Assignment: Write out all of the data again, precisely as it appears.

Supplied information:
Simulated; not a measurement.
{"formula": "Sc2As", "space_group": "P-62m", "property": "electric field gradients and quadrupole couplings", "method": {"name": "r²SCAN", "program": "dft", "known_error": "In our tests on 74 crystals, none a known magnet or with a U, 83 quadrupole couplings lay typically 10% from the measured ones, but small ones can be far off, and in four salts with nearly degenerate d orbitals Fe's Mössbauer splittings were mostly 1.6 to 3 times too large."}, "notes": ["The gradients are for atoms at rest. Vzz is the tensor's principal value of largest size. A coupling is the size of eQVzz/h, for the isotope's tabulated quadrupole moment Q (Stone, IAEA, INDC(NDS)-0833, 2021). A site's number counts its element's sites in the structure's order.", "The gradients are those of the magnetic state, whose order, uneven filling of the orbitals or slight distortion can give a site a gradient or an asymmetry that the structure's symmetry forbids. Where it makes a site's atoms differ, the largest is given. An NQR line leaves out the hyperfine field of that order, which would split it."], "caution": "Some of these results are doubtful; see the notes after them.", "structure": {"cell": {"a": 7.305, "c": 3.879}, "sites": [["Sc", "3f", 0.4056, 0, 0], ["Sc", "3g", 0.743, 0, 0.5], ["As", "1a", 0, 0, 0], ["As", "2d", "1/3", "2/3", 0.5]], "relaxed_in": "r²SCAN", "starting_structure": "a calculated one from the Alexandria database"}, "values": {"sites": {"Sc1": {"Vzz_1e21_V_per_m2": -1.9, "asymmetry": 0.52, "isotope": "45Sc", "quadrupole_coupling_size_MHz": 10.1, "highest_NQR_line_MHz": 2.11}, "Sc2": {"Vzz_1e21_V_per_m2": 1.44, "asymmetry": 0.26, "isotope": "45Sc", "quadrupole_coupling_size_MHz": 7.68, "highest_NQR_line_MHz": 1.64}, "As1": {"Vzz_1e21_V_per_m2": -7.44, "asymmetry": 0.0, "Vzz_axis": "along c", "isotope": "75As", "quadrupole_coupling_size_MHz": 55.9, "highest_NQR_line_MHz": 28.0}, "As2": {"Vzz_1e21_V_per_m2": 0.2, "asymmetry": 0.0, "Vzz_axis": "along c", "isotope": "75As", "quadrupole_coupling_size_MHz": 1.51, "highest_NQR_line_MHz": 0.757}}}, "ground_state": {"method": "r²SCAN", "program": "dft", "energy_above_hull_meV_per_atom": 25, "magnetic_order": "ferromagnetic"}, "notes_on_the_results": {"notes": ["By Löwdin's projections, As1's p orbital along the axis of Vzz holds 1.38 electrons, and the two across it 1.35 each on average; As2's p orbital along the axis of Vzz holds 1.38 electrons, and the two across it 1.38 each on average. These counts move charge from anions to cations, so they compare only between sites with like neighbours, and to about 0.03 electron. In our tests an imbalance of under 0.2 electron followed the gradient poorly.", "At Sc1 and Sc2, a coarser mesh of k-points may change the gradient by up to a quarter, or by 0.04 × 10²¹ V/m² where it is small.", "The remaining notes are on the crystal's structure and ground state.", "Another structure of this formula, one built by analogy with a form of Sc₂Sb, in space group P4/nmm, lies 23 meV per atom below the crystal.", "DFT often gives a metal weak moments that the real one lacks, so this one's may not be real."]}, "run_times": {"this_property": ["r²SCAN single point with electric field gradients, 2 runs (9 atoms, spin-polarised): 1.8 min (1,296 k-points) and 2.3 min (2,541 k-points) on 16 vCPUs (Intel Xeon).", "r²SCAN single point (9 atoms, 624 k-points, spin-polarised): 3.4 min on 4 vCPUs (Intel Xeon).", "Together these used 79 vCPU-minutes."]}}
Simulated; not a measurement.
{"formula": "Y4SnAsTe2", "space_group": "P2/m", "property": "Mössbauer parameters", "of": {"nucleus": "119Sn"}, "method": {"name": "r²SCAN+rVV10", "program": "dft", "known_error": "In our tests its isomer shifts missed 27 measured ones by 0.12 mm/s on average, and its splittings were typically a quarter off, and too large for tin(II)."}, "notes": ["The parameters are for atoms at rest. Velocities are for the γ ray of 23.87 keV. The splitting has the sign of eQVzz, for the excited level's tabulated quadrupole moment Q of −132 mb (Stone, IAEA, INDC(NDS)-0833, 2021).", "The isomer shift is against CaSnO₃ or SnO₂, from the density at the nucleus by a straight line that is fitted to the measured shifts of 27 sites. How well it ranks similar crystals hasn't been tested.", "Spin–orbit coupling is left out, which can move the gradients at and beside Sn and Te. In our tests it moved some heavy elements' by next to nothing, and Bi's in Bi₂Se₃ by over half."], "values": {"sites": {"Sn": {"isomer_shift_mm_per_s": 1.87, "quadrupole_splitting_mm_per_s": -0.1, "Vzz_1e21_V_per_m2": 1.22, "asymmetry": 0.26, "Vzz_axis": "at 70° to its shortest bond (to Y)"}}}, "structure": {"cell": {"a": 7.441, "b": 4.287, "c": 7.505, "beta": 109.34}, "sites": [["Y", "2m", 0.2643, 0, 0.7756], ["Y", "2n", 0.2506, 0.5, 0.2307], ["Sn", "1a", 0, 0, 0], ["As", "1e", 0.5, 0.5, 0], ["Te", "1f", 0, 0.5, 0.5], ["Te", "1g", 0.5, 0, 0.5]], "relaxed_in": "r²SCAN+rVV10", "starting_structure": "a calculated one from the Alexandria database"}, "ground_state": {"method": "r²SCAN+rVV10", "program": "dft", "energy_above_hull_meV_per_atom": 16, "magnetic_order": "none"}, "notes_on_the_results": {"notes": ["By Löwdin's projections, Sn's valence shell holds 1.35 s and 3.41 p electrons, of which the p orbital along the axis of Vzz holds 1.15 electrons, and the two across it 1.13 each on average. These counts move charge from anions to cations, so they compare only between sites with like neighbours, and to about 0.03 electron. In our tests an imbalance of under 0.2 electron followed the gradient poorly. In a few test crystals an s electron was worth about +3.6 mm/s of shift, and a p electron −0.4."]}, "run_times": {"this_property": ["r²SCAN+rVV10 single point with electric field gradients, 2 runs (8 atoms): 21 s (864 k-points) and 43 s (1,760 k-points) on 16 vCPUs (AMD EPYC).", "r²SCAN+rVV10 single point (8 atoms, 384 k-points): 16 s on 16 vCPUs (AMD EPYC).", "Together these used 21 vCPU-minutes."]}}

Exercise solution:
Simulated; not a measurement.
{"formula": "Sc2As", "space_group": "P-62m", "property": "electric field gradients and quadrupole couplings", "method": {"name": "r²SCAN", "program": "dft", "known_error": "In our tests on 74 crystals, none a known magnet or with a U, 83 quadrupole couplings lay typically 10% from the measured ones, but small ones can be far off, and in four salts with nearly degenerate d orbitals Fe's Mössbauer splittings were mostly 1.6 to 3 times too large."}, "notes": ["The gradients are for atoms at rest. Vzz is the tensor's principal value of largest size. A coupling is the size of eQVzz/h, for the isotope's tabulated quadrupole moment Q (Stone, IAEA, INDC(NDS)-0833, 2021). A site's number counts its element's sites in the structure's order.", "The gradients are those of the magnetic state, whose order, uneven filling of the orbitals or slight distortion can give a site a gradient or an asymmetry that the structure's symmetry forbids. Where it makes a site's atoms differ, the largest is given. An NQR line leaves out the hyperfine field of that order, which would split it."], "caution": "Some of these results are doubtful; see the notes after them.", "structure": {"cell": {"a": 7.305, "c": 3.879}, "sites": [["Sc", "3f", 0.4056, 0, 0], ["Sc", "3g", 0.743, 0, 0.5], ["As", "1a", 0, 0, 0], ["As", "2d", "1/3", "2/3", 0.5]], "relaxed_in": "r²SCAN", "starting_structure": "a calculated one from the Alexandria database"}, "values": {"sites": {"Sc1": {"Vzz_1e21_V_per_m2": -1.9, "asymmetry": 0.52, "isotope": "45Sc", "quadrupole_coupling_size_MHz": 10.1, "highest_NQR_line_MHz": 2.11}, "Sc2": {"Vzz_1e21_V_per_m2": 1.44, "asymmetry": 0.26, "isotope": "45Sc", "quadrupole_coupling_size_MHz": 7.68, "highest_NQR_line_MHz": 1.64}, "As1": {"Vzz_1e21_V_per_m2": -7.44, "asymmetry": 0.0, "Vzz_axis": "along c", "isotope": "75As", "quadrupole_coupling_size_MHz": 55.9, "highest_NQR_line_MHz": 28.0}, "As2": {"Vzz_1e21_V_per_m2": 0.2, "asymmetry": 0.0, "Vzz_axis": "along c", "isotope": "75As", "quadrupole_coupling_size_MHz": 1.51, "highest_NQR_line_MHz": 0.757}}}, "ground_state": {"method": "r²SCAN", "program": "dft", "energy_above_hull_meV_per_atom": 25, "magnetic_order": "ferromagnetic"}, "notes_on_the_results": {"notes": ["By Löwdin's projections, As1's p orbital along the axis of Vzz holds 1.38 electrons, and the two across it 1.35 each on average; As2's p orbital along the axis of Vzz holds 1.38 electrons, and the two across it 1.38 each on average. These counts move charge from anions to cations, so they compare only between sites with like neighbours, and to about 0.03 electron. In our tests an imbalance of under 0.2 electron followed the gradient poorly.", "At Sc1 and Sc2, a coarser mesh of k-points may change the gradient by up to a quarter, or by 0.04 × 10²¹ V/m² where it is small.", "The remaining notes are on the crystal's structure and ground state.", "Another structure of this formula, one built by analogy with a form of Sc₂Sb, in space group P4/nmm, lies 23 meV per atom below the crystal.", "DFT often gives a metal weak moments that the real one lacks, so this one's may not be real."]}, "run_times": {"this_property": ["r²SCAN single point with electric field gradients, 2 runs (9 atoms, spin-polarised): 1.8 min (1,296 k-points) and 2.3 min (2,541 k-points) on 16 vCPUs (Intel Xeon).", "r²SCAN single point (9 atoms, 624 k-points, spin-polarised): 3.4 min on 4 vCPUs (Intel Xeon).", "Together these used 79 vCPU-minutes."]}}
Simulated; not a measurement.
{"formula": "Y4SnAsTe2", "space_group": "P2/m", "property": "Mössbauer parameters", "of": {"nucleus": "119Sn"}, "method": {"name": "r²SCAN+rVV10", "program": "dft", "known_error": "In our tests its isomer shifts missed 27 measured ones by 0.12 mm/s on average, and its splittings were typically a quarter off, and too large for tin(II)."}, "notes": ["The parameters are for atoms at rest. Velocities are for the γ ray of 23.87 keV. The splitting has the sign of eQVzz, for the excited level's tabulated quadrupole moment Q of −132 mb (Stone, IAEA, INDC(NDS)-0833, 2021).", "The isomer shift is against CaSnO₃ or SnO₂, from the density at the nucleus by a straight line that is fitted to the measured shifts of 27 sites. How well it ranks similar crystals hasn't been tested.", "Spin–orbit coupling is left out, which can move the gradients at and beside Sn and Te. In our tests it moved some heavy elements' by next to nothing, and Bi's in Bi₂Se₃ by over half."], "values": {"sites": {"Sn": {"isomer_shift_mm_per_s": 1.87, "quadrupole_splitting_mm_per_s": -0.1, "Vzz_1e21_V_per_m2": 1.22, "asymmetry": 0.26, "Vzz_axis": "at 70° to its shortest bond (to Y)"}}}, "structure": {"cell": {"a": 7.441, "b": 4.287, "c": 7.505, "beta": 109.34}, "sites": [["Y", "2m", 0.2643, 0, 0.7756], ["Y", "2n", 0.2506, 0.5, 0.2307], ["Sn", "1a", 0, 0, 0], ["As", "1e", 0.5, 0.5, 0], ["Te", "1f", 0, 0.5, 0.5], ["Te", "1g", 0.5, 0, 0.5]], "relaxed_in": "r²SCAN+rVV10", "starting_structure": "a calculated one from the Alexandria database"}, "ground_state": {"method": "r²SCAN+rVV10", "program": "dft", "energy_above_hull_meV_per_atom": 16, "magnetic_order": "none"}, "notes_on_the_results": {"notes": ["By Löwdin's projections, Sn's valence shell holds 1.35 s and 3.41 p electrons, of which the p orbital along the axis of Vzz holds 1.15 electrons, and the two across it 1.13 each on average. These counts move charge from anions to cations, so they compare only between sites with like neighbours, and to about 0.03 electron. In our tests an imbalance of under 0.2 electron followed the gradient poorly. In a few test crystals an s electron was worth about +3.6 mm/s of shift, and a p electron −0.4."]}, "run_times": {"this_property": ["r²SCAN+rVV10 single point with electric field gradients, 2 runs (8 atoms): 21 s (864 k-points) and 43 s (1,760 k-points) on 16 vCPUs (AMD EPYC).", "r²SCAN+rVV10 single point (8 atoms, 384 k-points): 16 s on 16 vCPUs (AMD EPYC).", "Together these used 21 vCPU-minutes."]}}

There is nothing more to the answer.